### Work required
Using the link aggregation text below, decide whether each statement agrees with it. Reply yes or no for each, and quote exactly the words that decide it. (a) Balance-xor is the default mode. (b) Packets of one conversation flow are spread over several slaves. (c) Cumulus Linux uses version 1 of LACP.

___ Text section ___

Bonding - Link Aggregation
Linux bonding provides a method for aggregating multiple network interfaces (slaves) into a single logical bonded interface (bond). Cumulus Linux supports two bonding modes:
- IEEE 802.3ad link aggregation mode, which allows one or more links to be aggregated together to form a link aggregation group (LAG), so that a media access control (MAC) client can treat the link aggregation group as if it were a single link. IEEE 802.3ad link aggregation is the default mode.
- Balance-xor mode, where the bonding of slave interfaces are static and all slave interfaces are active for load balancing and fault tolerance purposes. This is useful for MLAG deployments.
The benefits of link aggregation include:
- Linear scaling of bandwidth as links are added to LAG
- Load balancing
- Failover protection
Cumulus Linux uses version 1 of the LAG control protocol (LACP).
To temporarily bring up a bond even when there is no LACP partner, use LACP Bypass.
Hash Distribution
Egress traffic through a bond is distributed to a slave based on a packet hash calculation, providing load balancing over the slaves; many conversation flows are distributed over all available slaves to load balance the total traffic. Traffic for a single conversation flow always hashes to the same slave.
The hash calculation uses packet header data to choose to which slave to transmit the packet:
- For IP traffic, IP header source and destination fields are used in the calculation.
- For IP + TCP/UDP traffic, source and destination ports are included in the hash calculation.
In a failover event, the hash calculation is adjusted to steer traffic over available slaves.
LAG Custom Hashing
LAG custom hashing is supported on Mellanox switches.
In Cumulus Linux 3.7.11 and later, you can configure which fields are used in the LAG hash calculation. For example, if you do not want to use source or destination port numbers in the hash calculation, you can disable the source port and destination port fields.

___ Dataset extract ___

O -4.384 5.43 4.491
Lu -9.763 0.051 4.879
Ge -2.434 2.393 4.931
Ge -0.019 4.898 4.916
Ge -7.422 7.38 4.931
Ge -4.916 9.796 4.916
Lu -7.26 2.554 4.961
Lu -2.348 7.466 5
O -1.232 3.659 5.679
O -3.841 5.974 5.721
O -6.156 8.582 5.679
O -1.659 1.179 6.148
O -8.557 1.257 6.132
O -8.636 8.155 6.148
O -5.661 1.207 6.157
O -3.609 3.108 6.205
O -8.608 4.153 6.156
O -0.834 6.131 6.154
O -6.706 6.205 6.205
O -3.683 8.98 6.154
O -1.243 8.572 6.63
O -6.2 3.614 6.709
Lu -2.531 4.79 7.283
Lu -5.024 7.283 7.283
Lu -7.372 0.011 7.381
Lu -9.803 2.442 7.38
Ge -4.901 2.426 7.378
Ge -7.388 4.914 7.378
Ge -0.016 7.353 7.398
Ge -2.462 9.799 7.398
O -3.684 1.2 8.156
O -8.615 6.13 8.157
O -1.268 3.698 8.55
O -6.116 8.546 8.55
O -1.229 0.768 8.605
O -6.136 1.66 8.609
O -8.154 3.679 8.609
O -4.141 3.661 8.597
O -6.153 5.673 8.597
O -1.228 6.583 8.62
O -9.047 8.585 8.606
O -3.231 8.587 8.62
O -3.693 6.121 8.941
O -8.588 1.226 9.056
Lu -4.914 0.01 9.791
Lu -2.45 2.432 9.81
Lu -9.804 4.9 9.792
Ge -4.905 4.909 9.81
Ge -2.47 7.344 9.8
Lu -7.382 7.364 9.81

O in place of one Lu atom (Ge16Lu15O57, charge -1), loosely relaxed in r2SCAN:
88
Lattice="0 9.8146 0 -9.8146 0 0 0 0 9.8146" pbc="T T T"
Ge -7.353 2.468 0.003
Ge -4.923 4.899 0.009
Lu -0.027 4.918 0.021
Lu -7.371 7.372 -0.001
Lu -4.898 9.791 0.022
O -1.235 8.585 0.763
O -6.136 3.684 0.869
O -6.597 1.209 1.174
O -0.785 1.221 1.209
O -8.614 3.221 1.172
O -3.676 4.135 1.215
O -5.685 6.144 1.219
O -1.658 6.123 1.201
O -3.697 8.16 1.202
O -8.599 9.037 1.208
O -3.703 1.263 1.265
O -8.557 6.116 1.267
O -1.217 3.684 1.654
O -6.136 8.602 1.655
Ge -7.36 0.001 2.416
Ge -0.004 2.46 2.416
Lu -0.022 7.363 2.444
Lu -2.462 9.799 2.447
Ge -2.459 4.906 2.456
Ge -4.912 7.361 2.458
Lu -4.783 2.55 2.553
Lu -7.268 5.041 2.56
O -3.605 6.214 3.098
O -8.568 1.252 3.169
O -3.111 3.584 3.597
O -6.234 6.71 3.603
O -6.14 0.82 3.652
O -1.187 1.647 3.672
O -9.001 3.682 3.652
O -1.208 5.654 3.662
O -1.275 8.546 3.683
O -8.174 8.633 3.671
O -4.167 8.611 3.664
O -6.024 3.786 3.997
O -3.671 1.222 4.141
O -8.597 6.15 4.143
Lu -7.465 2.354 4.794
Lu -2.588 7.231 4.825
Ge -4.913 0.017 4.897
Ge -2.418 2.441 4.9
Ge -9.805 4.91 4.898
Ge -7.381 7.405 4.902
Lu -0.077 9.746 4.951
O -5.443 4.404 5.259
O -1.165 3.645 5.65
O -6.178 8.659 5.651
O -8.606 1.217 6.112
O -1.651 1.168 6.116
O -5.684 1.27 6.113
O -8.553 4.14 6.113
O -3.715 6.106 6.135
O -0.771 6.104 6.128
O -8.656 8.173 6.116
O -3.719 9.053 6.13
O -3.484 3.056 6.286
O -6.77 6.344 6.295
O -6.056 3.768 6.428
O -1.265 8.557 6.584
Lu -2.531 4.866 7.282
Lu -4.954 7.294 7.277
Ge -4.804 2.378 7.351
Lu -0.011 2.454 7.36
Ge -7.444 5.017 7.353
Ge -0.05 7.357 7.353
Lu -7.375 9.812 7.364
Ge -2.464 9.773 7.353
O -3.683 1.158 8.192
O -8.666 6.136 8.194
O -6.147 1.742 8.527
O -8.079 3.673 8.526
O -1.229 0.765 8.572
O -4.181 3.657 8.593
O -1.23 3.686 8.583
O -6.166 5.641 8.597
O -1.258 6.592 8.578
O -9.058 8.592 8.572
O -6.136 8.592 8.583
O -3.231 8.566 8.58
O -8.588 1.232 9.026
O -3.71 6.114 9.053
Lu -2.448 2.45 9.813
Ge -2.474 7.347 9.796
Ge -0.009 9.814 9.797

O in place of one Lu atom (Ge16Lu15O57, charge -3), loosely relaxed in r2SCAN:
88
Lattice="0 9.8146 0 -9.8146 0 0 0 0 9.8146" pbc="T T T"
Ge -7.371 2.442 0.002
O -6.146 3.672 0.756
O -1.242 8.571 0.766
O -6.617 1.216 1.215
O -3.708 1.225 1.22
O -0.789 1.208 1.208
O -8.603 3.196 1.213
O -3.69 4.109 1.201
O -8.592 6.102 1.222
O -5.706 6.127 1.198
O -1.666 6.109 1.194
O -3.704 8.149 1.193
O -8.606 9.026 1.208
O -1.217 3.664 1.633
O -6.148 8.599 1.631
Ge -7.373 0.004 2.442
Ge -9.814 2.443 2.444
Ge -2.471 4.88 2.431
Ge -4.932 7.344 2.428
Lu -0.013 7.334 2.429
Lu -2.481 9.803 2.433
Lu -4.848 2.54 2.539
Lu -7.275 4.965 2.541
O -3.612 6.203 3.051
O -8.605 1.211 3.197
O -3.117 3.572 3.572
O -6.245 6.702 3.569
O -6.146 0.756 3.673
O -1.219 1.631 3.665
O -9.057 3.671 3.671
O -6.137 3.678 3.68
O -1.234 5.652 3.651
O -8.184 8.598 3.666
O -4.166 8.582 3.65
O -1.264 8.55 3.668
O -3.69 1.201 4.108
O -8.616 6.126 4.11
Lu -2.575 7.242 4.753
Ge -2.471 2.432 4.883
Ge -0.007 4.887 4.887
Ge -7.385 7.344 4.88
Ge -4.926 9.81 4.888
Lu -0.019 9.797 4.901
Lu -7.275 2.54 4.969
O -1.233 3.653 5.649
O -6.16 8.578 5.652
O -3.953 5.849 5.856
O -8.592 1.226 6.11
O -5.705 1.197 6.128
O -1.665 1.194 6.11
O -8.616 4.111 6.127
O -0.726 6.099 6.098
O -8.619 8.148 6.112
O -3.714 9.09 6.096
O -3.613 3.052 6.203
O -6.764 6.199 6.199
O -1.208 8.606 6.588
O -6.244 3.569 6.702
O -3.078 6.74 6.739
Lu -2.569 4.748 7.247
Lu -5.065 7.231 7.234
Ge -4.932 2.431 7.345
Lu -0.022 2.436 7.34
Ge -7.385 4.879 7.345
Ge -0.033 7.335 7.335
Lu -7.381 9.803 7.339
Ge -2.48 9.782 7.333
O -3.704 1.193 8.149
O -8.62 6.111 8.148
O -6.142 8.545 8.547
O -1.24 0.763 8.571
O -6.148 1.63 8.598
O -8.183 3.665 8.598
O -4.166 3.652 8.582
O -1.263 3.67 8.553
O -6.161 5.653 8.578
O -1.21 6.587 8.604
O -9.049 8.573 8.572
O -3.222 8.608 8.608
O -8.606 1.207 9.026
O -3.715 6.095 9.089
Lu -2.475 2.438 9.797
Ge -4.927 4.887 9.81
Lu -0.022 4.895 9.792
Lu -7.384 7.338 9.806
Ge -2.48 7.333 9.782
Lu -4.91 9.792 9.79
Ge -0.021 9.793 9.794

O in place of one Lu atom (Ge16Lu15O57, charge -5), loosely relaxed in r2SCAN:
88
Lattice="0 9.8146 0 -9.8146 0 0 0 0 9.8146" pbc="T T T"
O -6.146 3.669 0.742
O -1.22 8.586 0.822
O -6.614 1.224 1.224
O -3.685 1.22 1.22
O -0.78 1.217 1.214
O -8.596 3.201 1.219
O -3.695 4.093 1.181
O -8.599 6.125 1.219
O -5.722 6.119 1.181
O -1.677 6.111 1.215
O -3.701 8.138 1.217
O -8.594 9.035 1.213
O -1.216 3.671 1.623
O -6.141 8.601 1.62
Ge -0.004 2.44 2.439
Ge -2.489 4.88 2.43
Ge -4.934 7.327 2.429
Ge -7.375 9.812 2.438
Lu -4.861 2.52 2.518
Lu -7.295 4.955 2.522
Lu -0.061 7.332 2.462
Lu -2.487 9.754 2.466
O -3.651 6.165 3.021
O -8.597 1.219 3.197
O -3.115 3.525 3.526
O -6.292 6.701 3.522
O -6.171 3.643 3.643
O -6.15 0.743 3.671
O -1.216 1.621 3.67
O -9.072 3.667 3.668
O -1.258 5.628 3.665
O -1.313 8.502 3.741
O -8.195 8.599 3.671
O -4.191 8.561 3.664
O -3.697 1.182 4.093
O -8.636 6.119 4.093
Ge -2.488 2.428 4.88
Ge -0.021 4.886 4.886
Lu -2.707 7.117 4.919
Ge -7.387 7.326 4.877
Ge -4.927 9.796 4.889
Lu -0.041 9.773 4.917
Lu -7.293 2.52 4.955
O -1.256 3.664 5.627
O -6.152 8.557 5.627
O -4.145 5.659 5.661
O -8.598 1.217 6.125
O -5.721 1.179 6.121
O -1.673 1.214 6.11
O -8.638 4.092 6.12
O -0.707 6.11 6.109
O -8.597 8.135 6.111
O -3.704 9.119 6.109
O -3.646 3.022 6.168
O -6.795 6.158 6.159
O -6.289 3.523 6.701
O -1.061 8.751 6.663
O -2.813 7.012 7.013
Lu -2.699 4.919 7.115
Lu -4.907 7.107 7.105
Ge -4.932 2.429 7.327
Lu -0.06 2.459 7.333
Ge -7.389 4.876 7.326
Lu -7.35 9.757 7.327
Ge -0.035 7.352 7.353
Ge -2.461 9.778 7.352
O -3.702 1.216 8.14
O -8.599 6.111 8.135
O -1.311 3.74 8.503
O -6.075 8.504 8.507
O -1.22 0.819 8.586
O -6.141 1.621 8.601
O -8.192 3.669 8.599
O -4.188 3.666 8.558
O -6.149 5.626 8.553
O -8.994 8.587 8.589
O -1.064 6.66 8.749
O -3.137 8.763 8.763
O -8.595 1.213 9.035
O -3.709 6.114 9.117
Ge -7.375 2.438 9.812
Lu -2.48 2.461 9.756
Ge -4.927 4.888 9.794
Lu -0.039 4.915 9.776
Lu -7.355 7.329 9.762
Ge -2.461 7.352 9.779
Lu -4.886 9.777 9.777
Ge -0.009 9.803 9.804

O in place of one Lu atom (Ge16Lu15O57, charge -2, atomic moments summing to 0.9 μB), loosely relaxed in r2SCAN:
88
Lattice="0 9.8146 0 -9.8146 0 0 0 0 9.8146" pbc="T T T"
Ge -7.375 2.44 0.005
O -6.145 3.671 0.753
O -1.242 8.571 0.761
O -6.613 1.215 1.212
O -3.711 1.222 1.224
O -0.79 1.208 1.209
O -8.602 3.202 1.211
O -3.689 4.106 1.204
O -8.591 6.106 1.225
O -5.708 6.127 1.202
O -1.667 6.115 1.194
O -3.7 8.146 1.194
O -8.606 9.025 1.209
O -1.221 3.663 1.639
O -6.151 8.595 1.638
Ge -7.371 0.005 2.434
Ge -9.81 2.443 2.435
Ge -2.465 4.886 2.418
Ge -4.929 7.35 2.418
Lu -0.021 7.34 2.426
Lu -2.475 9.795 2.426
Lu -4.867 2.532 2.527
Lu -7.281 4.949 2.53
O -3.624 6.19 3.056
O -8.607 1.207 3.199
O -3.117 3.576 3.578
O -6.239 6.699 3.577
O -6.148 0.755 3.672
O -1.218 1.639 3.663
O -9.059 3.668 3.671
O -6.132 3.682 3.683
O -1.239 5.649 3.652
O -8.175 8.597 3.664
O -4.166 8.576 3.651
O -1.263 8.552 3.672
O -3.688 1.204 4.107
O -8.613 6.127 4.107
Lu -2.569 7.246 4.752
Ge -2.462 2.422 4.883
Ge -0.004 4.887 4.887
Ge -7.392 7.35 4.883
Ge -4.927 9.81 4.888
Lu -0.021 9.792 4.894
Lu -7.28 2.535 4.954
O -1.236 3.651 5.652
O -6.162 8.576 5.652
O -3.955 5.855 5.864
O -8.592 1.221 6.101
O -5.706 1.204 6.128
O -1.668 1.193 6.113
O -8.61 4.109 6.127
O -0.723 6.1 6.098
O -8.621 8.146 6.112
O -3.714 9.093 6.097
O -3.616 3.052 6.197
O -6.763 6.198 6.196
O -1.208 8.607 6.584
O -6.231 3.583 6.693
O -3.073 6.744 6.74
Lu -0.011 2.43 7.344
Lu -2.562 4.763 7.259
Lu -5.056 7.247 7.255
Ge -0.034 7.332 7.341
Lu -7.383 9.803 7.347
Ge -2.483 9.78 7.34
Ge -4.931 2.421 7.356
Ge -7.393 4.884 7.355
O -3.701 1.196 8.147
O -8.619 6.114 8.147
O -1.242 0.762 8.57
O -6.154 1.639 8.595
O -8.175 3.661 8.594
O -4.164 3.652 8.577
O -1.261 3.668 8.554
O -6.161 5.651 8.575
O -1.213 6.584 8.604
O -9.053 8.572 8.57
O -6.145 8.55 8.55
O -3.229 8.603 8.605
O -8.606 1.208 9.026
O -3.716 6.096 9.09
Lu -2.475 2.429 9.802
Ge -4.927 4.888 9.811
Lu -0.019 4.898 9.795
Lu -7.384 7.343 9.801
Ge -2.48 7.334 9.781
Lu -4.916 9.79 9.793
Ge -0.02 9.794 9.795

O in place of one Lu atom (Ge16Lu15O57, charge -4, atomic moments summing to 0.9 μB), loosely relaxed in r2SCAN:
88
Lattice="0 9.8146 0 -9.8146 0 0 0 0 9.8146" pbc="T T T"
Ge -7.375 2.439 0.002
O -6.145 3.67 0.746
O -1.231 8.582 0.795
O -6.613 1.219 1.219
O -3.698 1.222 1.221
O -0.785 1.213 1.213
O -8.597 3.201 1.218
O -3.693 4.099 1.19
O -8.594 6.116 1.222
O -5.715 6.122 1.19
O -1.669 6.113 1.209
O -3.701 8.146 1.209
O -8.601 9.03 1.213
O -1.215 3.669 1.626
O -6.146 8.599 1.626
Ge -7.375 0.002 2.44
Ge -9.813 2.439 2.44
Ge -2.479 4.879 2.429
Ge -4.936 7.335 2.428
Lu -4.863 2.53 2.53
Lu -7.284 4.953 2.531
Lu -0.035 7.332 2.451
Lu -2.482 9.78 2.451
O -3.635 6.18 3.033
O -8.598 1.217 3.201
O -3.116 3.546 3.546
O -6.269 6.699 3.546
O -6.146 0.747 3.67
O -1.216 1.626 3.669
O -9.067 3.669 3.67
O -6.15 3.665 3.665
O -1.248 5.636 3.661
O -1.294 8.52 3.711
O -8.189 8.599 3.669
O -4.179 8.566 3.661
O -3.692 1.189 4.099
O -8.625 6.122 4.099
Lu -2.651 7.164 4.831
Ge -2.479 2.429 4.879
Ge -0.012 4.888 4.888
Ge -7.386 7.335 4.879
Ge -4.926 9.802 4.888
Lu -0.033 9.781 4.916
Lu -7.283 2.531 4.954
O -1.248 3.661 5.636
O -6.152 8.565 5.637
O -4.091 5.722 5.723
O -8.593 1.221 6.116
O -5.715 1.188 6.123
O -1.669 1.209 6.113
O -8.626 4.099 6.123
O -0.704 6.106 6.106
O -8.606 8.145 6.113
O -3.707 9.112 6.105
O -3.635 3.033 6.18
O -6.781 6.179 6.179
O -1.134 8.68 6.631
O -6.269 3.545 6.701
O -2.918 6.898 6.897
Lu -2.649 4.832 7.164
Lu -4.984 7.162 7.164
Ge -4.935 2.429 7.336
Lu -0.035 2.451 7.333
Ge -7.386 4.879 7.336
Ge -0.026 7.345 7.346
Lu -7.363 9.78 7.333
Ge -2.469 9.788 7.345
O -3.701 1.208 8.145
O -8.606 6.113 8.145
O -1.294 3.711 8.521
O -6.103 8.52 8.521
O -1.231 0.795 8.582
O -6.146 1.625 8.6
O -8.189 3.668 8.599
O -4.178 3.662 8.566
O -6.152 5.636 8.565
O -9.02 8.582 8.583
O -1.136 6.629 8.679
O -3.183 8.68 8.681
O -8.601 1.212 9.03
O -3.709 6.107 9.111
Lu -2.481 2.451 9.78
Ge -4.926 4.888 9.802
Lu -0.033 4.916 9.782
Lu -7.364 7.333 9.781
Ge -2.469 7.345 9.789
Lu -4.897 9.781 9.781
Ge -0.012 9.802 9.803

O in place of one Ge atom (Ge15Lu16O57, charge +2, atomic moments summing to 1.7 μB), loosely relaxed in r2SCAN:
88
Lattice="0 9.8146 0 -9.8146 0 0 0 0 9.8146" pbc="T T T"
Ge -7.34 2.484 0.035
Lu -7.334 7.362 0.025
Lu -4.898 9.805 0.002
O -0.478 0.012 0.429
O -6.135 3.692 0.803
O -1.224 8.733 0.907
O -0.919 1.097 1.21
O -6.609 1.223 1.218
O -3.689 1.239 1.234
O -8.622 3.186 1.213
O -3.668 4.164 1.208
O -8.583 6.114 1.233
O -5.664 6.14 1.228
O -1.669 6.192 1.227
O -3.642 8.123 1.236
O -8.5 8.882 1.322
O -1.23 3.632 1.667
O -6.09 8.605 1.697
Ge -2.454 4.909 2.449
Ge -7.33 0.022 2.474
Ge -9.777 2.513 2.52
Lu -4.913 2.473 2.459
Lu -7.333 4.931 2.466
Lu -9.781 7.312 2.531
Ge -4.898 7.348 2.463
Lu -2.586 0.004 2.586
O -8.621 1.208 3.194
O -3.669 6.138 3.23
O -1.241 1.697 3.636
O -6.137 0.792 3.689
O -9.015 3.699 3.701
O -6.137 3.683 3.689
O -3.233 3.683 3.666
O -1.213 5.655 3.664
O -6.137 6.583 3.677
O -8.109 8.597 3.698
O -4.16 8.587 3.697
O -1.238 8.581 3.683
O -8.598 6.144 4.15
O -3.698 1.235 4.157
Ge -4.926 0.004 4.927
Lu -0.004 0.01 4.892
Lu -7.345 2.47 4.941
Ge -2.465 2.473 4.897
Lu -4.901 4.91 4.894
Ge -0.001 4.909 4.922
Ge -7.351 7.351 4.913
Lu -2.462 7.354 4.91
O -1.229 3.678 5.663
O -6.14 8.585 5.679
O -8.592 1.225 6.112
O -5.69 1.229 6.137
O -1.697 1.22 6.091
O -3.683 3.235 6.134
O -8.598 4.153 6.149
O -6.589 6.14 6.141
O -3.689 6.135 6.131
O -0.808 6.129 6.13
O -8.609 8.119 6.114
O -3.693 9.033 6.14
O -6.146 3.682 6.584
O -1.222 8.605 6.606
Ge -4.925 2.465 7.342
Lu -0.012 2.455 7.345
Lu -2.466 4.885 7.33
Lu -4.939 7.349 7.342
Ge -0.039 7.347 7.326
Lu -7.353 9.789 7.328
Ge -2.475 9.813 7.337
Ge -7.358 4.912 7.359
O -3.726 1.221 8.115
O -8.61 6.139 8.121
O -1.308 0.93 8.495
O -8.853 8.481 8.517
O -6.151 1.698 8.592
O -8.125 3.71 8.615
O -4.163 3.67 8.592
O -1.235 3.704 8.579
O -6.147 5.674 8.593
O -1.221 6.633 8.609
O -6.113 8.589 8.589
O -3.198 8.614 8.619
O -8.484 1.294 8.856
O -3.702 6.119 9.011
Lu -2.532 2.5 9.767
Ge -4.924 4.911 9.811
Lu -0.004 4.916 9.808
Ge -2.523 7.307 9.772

___
___ Dataset extract ___

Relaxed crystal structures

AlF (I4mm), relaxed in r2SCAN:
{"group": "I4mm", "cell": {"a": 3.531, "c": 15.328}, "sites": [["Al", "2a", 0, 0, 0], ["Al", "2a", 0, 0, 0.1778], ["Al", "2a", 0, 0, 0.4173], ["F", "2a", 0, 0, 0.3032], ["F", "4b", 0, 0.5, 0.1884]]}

___

### Task answer
(a) No: "IEEE 802.3ad link aggregation is the default mode."
(b) No: "Traffic for a single conversation flow always hashes to the same slave."
(c) Yes: "Cumulus Linux uses version 1 of the LAG control protocol (LACP)."